Machine Learning – Best Way to Handle Unbalanced Multiclass Dataset with SVM

machine learningpredictive-modelssvmunbalanced-classes

I'm trying to build a prediction model with SVMs on fairly unbalanced data. My labels/output have three classes, positive, neutral and negative. I would say the positive example makes about 10 – 20% of my data, neutral about 50 – 60%, and negative about 30 – 40%. I'm trying to balance out the classes as the cost associated with incorrect predictions among the classes are not the same. One method was resampling the training data and producing an equally balanced dataset, which was larger than the original. Interestingly, when I do that, I tend to get better predictions for the other class (e.g. when I balanced the data, i increased the number of examples for the positive class, but in out of sample predictions, the negative class did better). Anyone can explain generally why this occurs? If I increase the number of example for the negative class, would I get something similar for the positive class in out of sample predictions (e.g., better predictions)?

Also very much open to other thoughts on how I can address the unbalanced data either through imposing different costs on misclassification or using the class weights in LibSVM (not sure how to select/tune those properly though).

Best Answer

Having different penalties for the margin slack variables for patterns of each class is a better approach than resampling the data. It is asymptotically equivalent to resampling anyway, but is esier to implement and continuous, rather than discrete, so you have more control.
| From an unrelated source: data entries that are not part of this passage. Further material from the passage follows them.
First-principles data

We ran HSE06 on rubidium palladium sulfide (Rb2PdS2) [#71] (under uniaxial strain of +0.5% in the [100] direction) and found that its calculated smallest direct gap is 2.786 eV.
When InAl5P4As2 [P3m1] (on the lattice of InAl5P4Sb2) is calculated with PET-MAD-S 1.6 (machine-learned potential) (remark: without LO-TO splitting), the top optical phonon is 426 cm-1.
We ran BLYP on lithium silver chloride (Li3AgCl4) [#160] (+2% (0001) biaxial strain) and found that its volume is 25.1 Å³/atom.
We ran HISS+SOC on intermetallic Zr8FeNiCo2 [#89] and found that its density of states within about 0.4 eV of the Fermi level is 0.658 states/eV per atom and its energy of mixing from Zr4FeCo and Zr4NiCo in the I422 structure is 7.871 meV/atom.
We ran MS-B86bl on intermetallic Au2AgZn [#123] (under 6 GPa pressure) and found that its calculated band gap is 0.00 eV.
When MoSn2S3Te3 [#156] is calculated with r2SCAN-L (remark: doubtful: it includes the strain energy of another functional's geometry), the energy of formation is -0.23 eV/atom.
When intermetallic Cu2Ga [#164] is calculated with MS-PBEl, the energy of formation is -0.12 eV/atom.
When MgCd2HgS4 [P3m1] is calculated with PBEsol (remark: doubtful: two programs disagree under PBEsol), the lattice thermal conductivity along the c axis at 300 K is 2.035 W/(m K).
When KN3 [R-3m] is calculated with BLYP+D3(BJ), the mean electron mass is 1.22 m_e.
We ran PET-MAD-S 1.6+D3(BJ) (machine-learned potential) on PdRb2Cl3Br [#38] and found that its bulk modulus is 14 GPa.
When ThSiSe [#139] (under +4.5% shear between [110] and [001]) is calculated with PBEsol, the mean distance to the nearest neighbour is 2.890 Å, the shortest distance from Si to its first shell of neighbours is 2.797 Å and the longest distance from Si to its first shell of neighbours is 3.069 Å.
We ran r²SCAN on WCs3O3F3 [#146] and found that its bulk modulus is 33 GPa.
We ran r2SCAN+D3(BJ) on RaGa2Br6 [R3] and found that its calculated band gap is 3.63 eV.
We ran revTPSS on tin lead hafnium oxide (SnPbHf2O6) [#160] (remark: doubtful: it includes the strain energy of another functional's geometry) and found that its energy of formation is -2.57 eV/atom.
We ran MACE-MPA-0 (machine-learned potential) on intermetallic HfAg5 [#123] (+1% (001) biaxial strain) (remark: without LO-TO splitting) and found that its top optical phonon is 146 cm-1.
Experimentally, unstrained BN (phase not stated) has a band gap of 6.0 eV. We ran DD-PBE0 on BN [Fmm2] (+2% biaxial strain in the (010) plane, other dimensions held) and found that its calculated band gap is 5.11 eV.
We ran r2SCAN+D3(BJ)-ATM on MoK2OF5 [#107] and found that its largest spin moment on one atom is 0.530 μB.
Experiment gives Si3N4 (amorphous) at ambient pressure a band gap of 5.0 eV (approximate value). When β-silicon nitride [#176] (under 3 GPa pressure) is calculated with PBEsol, the calculated band gap is 4.23 eV.
Experiment gives unstrained InGaZnO4 (R-3m) a band gap of 3.27 eV (powder, optical gap). When InGaZnO4 (IGZO) [#160] (-2% (11-20) biaxial strain) is calculated with HSE06, the calculated smallest direct gap is 3.028 eV.
Measurements on unstrained MgGeO3 (Pbca) find a static permittivity of 6.8 (polycrystal, microwave dielectric measurement). When CaIrO3-type magnesium metagermanate (under uniaxial strain of +0.75% in the [010] direction) is calculated with r²SCAN, the static permittivity is 21.3.
We ran PBEsol on GeSiC2 [P-4m2] (at 4 GPa) and found that its long-wavelength refractive index (mean over directions) is 2.738.
When TaMo2 [P4/mmm] is calculated with PBEsol, the density of states within about 0.4 eV of the Fermi level is 0.537 states/eV per atom.
When AgFr2AsCl6 [#225] is calculated with MS-B86bl, the energy of formation is -1.10 eV/atom.
We ran r2SCAN-L on MgGeAsP [#24] (remark: doubtful) and found that its mean electron mass is 0.16 m_e.
When BaRhAsO6 [P312] (on the lattice of BaRhSbO6) is calculated with mBJ, the net moment is 0.22 μB/atom.
When intermetallic Au2AgSn [#119] is calculated with r²SCAN, the phonon-limited resistivity at 300 K is 15.5 μΩ cm.
When MgHgZn2Se4 [P-4m2] is calculated with HSE06, the calculated band gap is 1.66 eV.
We ran r²SCAN on hafnium tin oxide (Hf3SnO8) [#121] (remark: without LO-TO splitting) and found that its top optical phonon is 728 cm-1.
We ran LDA on Bi2CaSrB2S8 [#8] (remark: doubtful: it includes the strain energy of another functional's geometry) and found that its energy of mixing from SrBiBS4 and CaBiBS4 in the C2/m structure is 9.943 meV/atom.
We ran PBEsol+D3(BJ) on SnSiO4 [#82] (under 7.5 GPa pressure) and found that its volume is 12.0 Å³/atom.
We ran MGGAC on rubidium thorium tin sulfide (Rb2ThSnS4) [#10] and found that its mean electron mass is 0.88 m_e.
When cesium indium selenide (CsInSe2) [#119] (constrained to the CsInTe2 lattice) is calculated with HSE06, the mean distance to the nearest neighbour is 3.046 Å and the mean distance from the Se site to its 2 nearest neighbours is 2.707 Å.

However, choosing the weights is not straightforward. In principal you can work out a theoretical weighting that takes into account the misclassification costs and the differences between training set an operational prior class probabilities, but it will not give the optimal performance. The best thing to do is to select the penalties/weights for each class via minimising the loss (taking into account the misclassification costs) by cross-validation.